Extract

*** Block opens ***

Proof of concept low memory streaming processor for extracting large ZIP files from Amazon S3, using AWS Lambda, exploding filtered contents back into S3.
This project aims to demonstrate how to use Java streams to extract large filtered ZIP files from S3 as fast as possible, using minimal memory and multiple threads from within a Lambda function.
There is a balance between the amount of memory allocated to a Lambda function and the amount of vCPU and network available to the function. Current tests indicate that a minimum of 1G should be allocated to the function to achieve high network throughput and multithreading capabilities.
The system reads ZIP file fragments from an S3 input stream and buffers the raw bytes of these on a LinkedBlockingQueue. A pool of threads is used to push fragments back to S3, and the reader thread will block if the buffer queue is full.
ZIP file contents can optionally be filtered by file name extension, if an extension filter is not provided all ZIP file contents will be extracted.
Thread count and queue size are parameters than can be tuned at deployment time but the assumption here is that the ZIP file to be processed contains many small files not several huge files.
If you have large ZIP files containing large files, you may need to reduce the queue length and increase the memory available to the function.
The input file name minus the extension is appended to OutputKeyPrefix parameter to determine the prefix for output files in the S3 bucket provided in OutputBucket.
The system uses Apache Maven and is easily configured in IntelliJ by importing the Maven pom.xml as a new project.
Build either from within IntelliJ or use Maven:
mvn package
There are several tunable parameters most with sane defaults (all parameter names are suffixed with 'Parameter')

*** Block closes ***

What you are asked to do
Using the description of the ZIP streaming processor, answer these questions.
1. What is the minimum amount of memory that current tests indicate should be allocated to the function?
2. What does the reader thread do if the buffer queue is full?
3. Which file is imported as a new project to configure the system in IntelliJ?

Extracted material
*** Block opens ***

Relaxed structures: I-4 Zr3Te(110) on Pnma PdSi(111)

3 cells of Zr3Te(110) on 3 of PdSi(111), with [1-11] along [10-1]; the film is strained by +0.7% and −2.5% in the plane and +0.9% along its normal. The learned potential PET-MAD placed the film on the substrate, for up to three pairs of terminations. DFT then relaxed up to 6 Å on each side of the interface, with the rest of the substrate held and the rest of the film rigid, and the same atoms of each slab alone.

The interface (60 Pd, 60 Si, 24 Te and 72 Zr atoms), relaxed in r2SCAN+rVV10:
216
Lattice="4.7817 6.8032 0 -14.8876 6.8032 0 0 0 43.2" pbc="T T F"
Pd -4.135 3.44 7.37
Pd -12.467 10.243 7.37
Pd -5.91 10.243 7.37
Pd -11.454 7.464 7.67
Pd -4.898 7.464 7.67
Pd 1.658 7.464 7.67
Si -0.844 1.195 8.129
Si -9.176 7.998 8.129
Si -2.619 7.998 8.129
Si -5.093 5.291 8.45
Si 1.464 5.291 8.45
Si -6.868 12.094 8.45
Pd -7.422 6.219 8.497
Pd -0.865 6.219 8.497
Pd -9.197 13.022 8.497
Si -8.979 4.405 8.583
Si -2.423 4.405 8.583
Si -10.754 11.208 8.583
Pd -6.68 3.47 8.796
Pd -0.124 3.47 8.796
Si -13.256 8.561 8.827
Si -6.7 8.561 8.827
Si -0.143 8.561 8.827
Pd -8.455 10.273 8.796
Pd -2.42 2.243 9.837
Pd -10.751 9.046 9.837
Pd -4.195 9.046 9.837
Pd -9.882 6.341 9.992
Pd -3.325 6.341 9.992
Pd 3.231 6.341 9.992
Si -14.031 6.822 10.779
Si -7.474 6.822 10.779
Si -0.918 6.822 10.779
Pd -5.716 5.086 10.986
Pd 0.841 5.086 10.986
Pd -7.49 11.889 10.986
Si -3.308 4.185 11.092
Si -11.639 10.988 11.092
Si -5.083 10.988 11.092
Si -0.72 3.244 11.183
Si -9.052 10.047 11.183
Si -2.495 10.047 11.183
Pd -4.888 2.331 11.288
Pd -13.219 9.134 11.288
Pd -6.663 9.134 11.288
Si -11.487 7.387 11.519
Si -4.931 7.387 11.519
Si 1.626 7.387 11.519
Pd -0.721 1.065 12.31
Pd -9.052 7.868 12.31
Pd -2.496 7.868 12.31
Pd -8.141 5.151 12.577
Pd -1.585 5.151 12.577
Pd -9.916 11.954 12.577
Si -5.722 5.597 13.368
Si 0.834 5.597 13.368
Si -7.497 12.4 13.368
Pd -3.976 3.873 13.584
Pd 2.581 3.873 13.584
Pd -5.75 10.677 13.584
Si -1.557 2.979 13.739
Si -9.888 9.782 13.739
Si -3.332 9.782 13.739
Si 1.014 2.011 13.757
Si -7.317 8.814 13.757
Si -0.76 8.814 13.757
Pd -11.455 7.919 13.913
Pd -4.898 7.919 13.913
Pd 1.658 7.919 13.913
Si -9.708 6.196 14.129
Si -3.151 6.196 14.129
Si 3.405 6.196 14.129
Pd -13.788 6.647 14.938
Pd -7.322 6.67 14.95
Pd -0.683 6.552 14.96
Pd 0.209 3.809 15.249
Pd -6.409 3.991 15.22
Pd -8.153 10.743 15.172
Si -4.045 4.519 16.05
Si 2.611 4.502 15.978
Pd -10.53 9.557 16.047
Pd -4.161 9.677 15.963
Pd -2.321 2.787 16.063
Si -1.482 8.521 16.113
Si -5.826 11.339 16.107
Pd -3.248 6.875 16.334
Pd 3.365 6.84 16.416
Si -12.08 7.691 16.381
Si -5.613 7.7 16.404
Si -8.061 8.617 16.379
Si 0.995 7.651 16.474
Pd -9.709 6.823 16.617
Si -9.848 11.909 16.755
Si -8.019 5.039 16.853
Si -1.518 5.046 16.875
Si -0.229 2.046 17.204
Pd 0.875 5.462 17.436
Pd -7.513 12.395 17.441
Pd -5.663 5.486 17.622
Pd -12.856 9.589 17.602
Pd -4.742 2.703 17.726
Pd -6.19 9.578 17.989
Pd -2.707 8.952 18.082
Pd -8.988 9.924 18.287
Pd -1.642 3.276 18.756
Pd -3.114 5.767 18.795
Si -4.767 7.68 18.804
Pd -0.651 0.496 19.097
Si -12.822 7.617 19.131
Pd -8.049 5.811 19.183
Si -0.757 5.709 19.328
Si -9.381 12.137 19.325
Si -4.213 10.349 19.377
Si 1.892 6.182 19.513
Si -9.717 7.875 19.535
Si -11.172 10.095 19.482
Si -6.373 3.757 19.601
Si -7.285 8.126 19.608
Si 0.224 8.115 19.729
Si -3.824 3.687 19.761
Zr -11.015 5.478 19.932
Zr 0.87 3.411 20.037
Zr -2.501 7.96 20.471
Zr -5.329 5.961 20.875
Zr -2.092 1.546 21.148
Zr -8.748 10.189 21.154
Zr -5.657 9.229 21.421
Zr -14.001 7.013 21.54
Zr -2.268 4.815 21.554
Zr 3.222 4.998 21.607
Zr -11.458 8.41 21.629
Zr 0.181 6.406 21.832
Zr -8.004 4.118 21.861
Zr -8.398 7.131 21.863
Zr -5.037 2.798 21.962
Zr 0.55 2.888 23.029
Zr -11.014 5.087 23.013
Zr -2.848 7.379 23.208
Te -5.875 7.32 23.543
Te -9.206 11.847 23.605
Te -2.443 2.908 23.682
Te 1.523 5.334 24.174
Te -10.109 7.583 24.167
Te -6.719 3.093 24.275
Zr -4.448 4.945 24.342
Zr 3.73 7.2 24.268
Zr -7.796 9.371 24.305
Zr 0.264 7.984 24.744
Zr -11.286 10.19 24.717
Zr -7.977 5.719 24.767
Zr -12.903 7.548 24.816
Zr -4.77 9.811 24.823
Zr -1.308 5.313 24.882
Zr 0.735 3.371 26.405
Zr -10.784 5.639 26.405
Zr -2.633 7.907 26.405
Zr -2.361 2.622 26.611
Zr -5.729 7.157 26.611
Zr -9.098 11.693 26.611
Zr -6.091 3.875 26.926
Zr 2.06 6.142 26.926
Zr -9.459 8.41 26.926
Te -0.146 0.737 27.074
Te -3.515 5.272 27.074
Te -6.884 9.808 27.074
Te -8.129 5.881 27.617
Te 0.022 8.149 27.617
Te -11.497 10.417 27.617
Zr -0.849 5.34 28.186
Zr -12.368 7.608 28.186
Zr -4.218 9.876 28.186
Zr -3.714 3.566 29.445
Zr -7.083 8.102 29.445
Zr -10.451 12.637 29.445
Zr -0.795 2.475 29.492
Zr -4.164 7.011 29.492
Zr -7.533 11.546 29.492
Zr 1.608 4.198 29.843
Zr -9.911 6.466 29.843
Zr -1.761 8.734 29.843
Zr -6.663 4.955 29.946
Zr 1.488 7.223 29.946
Zr -10.031 9.491 29.946
Zr -1.179 5.16 31.166
Zr -12.698 7.428 31.166
Zr -4.547 9.695 31.166
Te -0.804 0.677 31.731
Te -4.173 5.213 31.731
Te -7.541 9.748 31.731
Te -8.424 5.392 32.262
Te -0.273 7.66 32.262
Te -11.792 9.928 32.262
Zr -2.793 2.717 32.504
Zr -6.162 7.253 32.504
Zr -9.531 11.788 32.504
Zr -6.241 3.516 32.829
Zr 1.909 5.784 32.829
Zr -9.61 8.052 32.829
Zr 0.312 3.052 32.97
Zr -11.207 5.32 32.97
Zr -3.057 7.588 32.97
Zr -0.815 5.537 34.282
Zr -12.334 7.805 34.282
Zr -4.183 10.073 34.282
Zr -0.738 0.412 34.591
Zr -4.107 4.947 34.591
Zr -7.475 9.483 34.591
Zr -7.884 6.293 34.923
Zr 0.267 8.561 34.923
Zr -11.252 10.828 34.923
Te -1.845 3.073 35.357
Te -5.213 7.608 35.357
Te -8.582 12.144 35.357
Te -6.52 3.782 35.878
Te 1.63 6.05 35.878
Te -9.889 8.318 35.878

The strained slab of I-4 Zr3Te(110) alone (24 Te and 72 Zr atoms), relaxed in r2SCAN+rVV10:
96
Lattice="4.7817 6.8032 0 -14.8876 6.8032 0 0 0 28.8" pbc="T T F"
Zr 0.71 3.267 6.614
Zr -10.809 5.534 6.615
Zr -2.658 7.8 6.614
Zr -1.739 1.326 7.544
Zr -5.108 5.86 7.545
Zr -8.477 10.396 7.544
Zr -2.255 4.765 7.779
Zr -13.775 7.034 7.78
Zr -5.625 9.302 7.78
Zr -8.082 4.115 8.078
Zr 0.068 6.383 8.078
Zr -11.45 8.65 8.078
Zr -4.942 2.62 8.158
Zr 3.208 4.888 8.158
Zr -8.312 7.156 8.158
Zr 0.627 2.846 9.389
Zr -10.892 5.114 9.39
Zr -2.741 7.381 9.389
Te -2.37 2.866 9.927
Te -5.738 7.401 9.927
Te -9.107 11.937 9.927
Te -6.657 3.082 10.497
Te 1.493 5.35 10.497

Relaxed point defects in La3BiO6 (Ibca)

Each is one defect in a periodic cell, named by the atoms that it adds and removes. Nearby atoms may have rearranged, and its site needn't be the most stable one. Unless it was free, the lattice is the bulk crystal's, which may come from another functional.

O in place of one La atom (Bi8La23O49, charge +1), loosely relaxed in r2SCAN:
80
Lattice="-11.2838 0 0 0 -11.2958 0 0 0 11.352" pbc="T T T"
La -8.542 -5.941 0.031
La -8.479 -0.252 0.03
La -11.233 -2.835 0.268
La -5.825 -8.477 0.472
O -1.892 -1.589 0.947
O -1.539 -9.475 1.18
O -10.583 -6.953 1.19
O -9.615 -4.235 1.297
O -4.028 -6.946 1.365
O -4.519 -4.128 1.4
O -7.134 -10.17 1.49
O -6.551 -1.609 1.47
O -6.759 -6.437 1.587
O -1.357 -4.487 1.67
O -9.916 -1.287 1.721
O -4.366 -10.29 1.798
Bi -11.1 -5.646 2.739
La -2.797 -2.8 2.713
La -2.858 -8.537 2.816
Bi -5.241 -5.615 2.758
La -8.406 -2.886 2.782
Bi -5.936 -0.066 2.821
Bi -0.304 -0.066 2.87
O -1.399 -6.935 3.841
O -4.358 -1.234 3.767
O -6.786 -4.587 3.865
O -1.191 -1.681 4.123
O -4.655 -7.106 4.151
O -3.998 -4.355 4.159
O -10.192 -10.64 4.282
O -1.733 -9.965 4.302
O -7.192 -1.341 4.26
O -6.187 -10.058 4.402
O -9.69 -7.027 4.403
O -9.626 -3.743 4.493
La -11.259 -8.599 5.298
La -5.605 -2.871 5.3
O -8.885 -7.814 5.408
La -8.4 -10.976 5.636
La -2.751 -5.94 5.62
La -2.883 -0.253 5.62
La -8.401 -5.446 5.685
La -11.14 -2.727 5.937
La -5.707 -8.421 5.976
O -1.675 -4.167 6.696
O -3.975 -9.85 6.837
O -4.254 -1.816 6.83
O -1.36 -7.458 6.857
O -9.416 -1.376 6.932
O -6.69 -4.088 7.088
O -10.223 -9.746 7.175
O -7.185 -6.913 7.217
O -1.293 -1.107 7.242
O -4.287 -6.785 7.281
O -7.046 -9.929 7.357
O -9.899 -4.428 7.39
La -2.845 -8.466 8.411
Bi -0.267 -5.626 8.431
La -2.746 -2.795 8.409
Bi -10.988 -11.282 8.502
Bi -5.35 -11.238 8.546
La -8.549 -8.447 8.502
Bi -5.941 -5.67 8.502
La -8.415 -2.812 8.538
O -1.398 -10.093 9.531
O -10.004 -6.773 9.573
O -4.122 -4.281 9.697
O -6.945 -1.145 9.696
O -1.074 -4.062 9.849
O -4.001 -1.321 9.884
O -4.601 -9.668 9.969
O -1.795 -7.065 10.007
O -7.323 -4.256 10.146
O -9.838 -1.798 10.084
O -9.591 -9.891 10.191
O -7.139 -7.539 10.212
La -5.584 -2.839 10.941
La -0.099 -8.461 10.984
La -2.879 -11.004 11.274
La -2.765 -5.401 11.257

O in place of one La atom (Bi8La23O49, charge +3), loosely relaxed in r2SCAN:
80
Lattice="-11.2838 0 0 0 -11.2958 0 0 0 11.352" pbc="T T T"
La -0.017 -2.794 0.253
La -5.763 -8.46 0.367
O -10.596 -6.92 1.24
O -3.986 -7.075 1.283
O -9.732 -4.266 1.344
O -7.078 -10.192 1.369
O -6.817 -6.462 1.402
O -4.422 -4.089 1.402
O -1.626 -1.307 1.388
O -0.996 -9.861 1.456
O -6.682 -1.642 1.494
O -4.311 -10.236 1.809
O -1.319 -4.44 1.77
O -10.081 -1.148 1.779
Bi -5.322 -5.69 2.683
Bi -11.051 -5.544 2.697
La -2.814 -8.473 2.796
La -2.912 -2.853 2.815
La -8.452 -2.843 2.829
Bi -0.414 -0.105 2.815
Bi -5.944 -0.034 2.767
O -1.26 -6.698 3.753
O -4.437 -1.193 3.769
O -7.074 -4.344 3.993
O -10.255 -10.616 4.078
O -10.297 -4.124 4.12
O -1.687 -10.042 4.222
O -1.189 -1.579 4.164
O -7.309 -1.331 4.238
O -6.292 -10.048 4.344
O -4.136 -7.436 4.361
O -9.968 -6.793 4.422
O -3.79 -4.015 4.613
O -8.92 -7.735 4.796
La -11.249 -8.598 5.264
La -5.691 -2.84 5.353
La -8.425 -10.976 5.538
La -2.762 -5.904 5.654
La -8.392 -5.46 5.674
La -2.913 -0.27 5.652
La -5.566 -8.477 5.925
La -11.262 -2.795 5.976
O -9.498 -1.42 6.812
O -3.883 -9.871 6.881
O -1.604 -4.233 6.944
O -10.125 -9.724 7.025
O -1.16 -7.307 6.95
O -7.188 -7.009 7.005
O -4.49 -1.581 7.047
O -6.824 -4.068 7.063
O -6.964 -10.128 7.327
O -9.913 -4.457 7.305
O -1.339 -1.175 7.268
O -4.27 -6.811 7.369
La -8.466 -8.5 8.448
Bi -0.293 -5.661 8.422
Bi -10.944 -0.011 8.43
Bi -5.364 -11.26 8.493
La -2.793 -8.471 8.489
Bi -5.962 -5.76 8.468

*** Block closes ***

Result for this task
1. A minimum of 1G should be allocated.
2. The reader thread will block.
3. The Maven pom.xml is imported as a new project.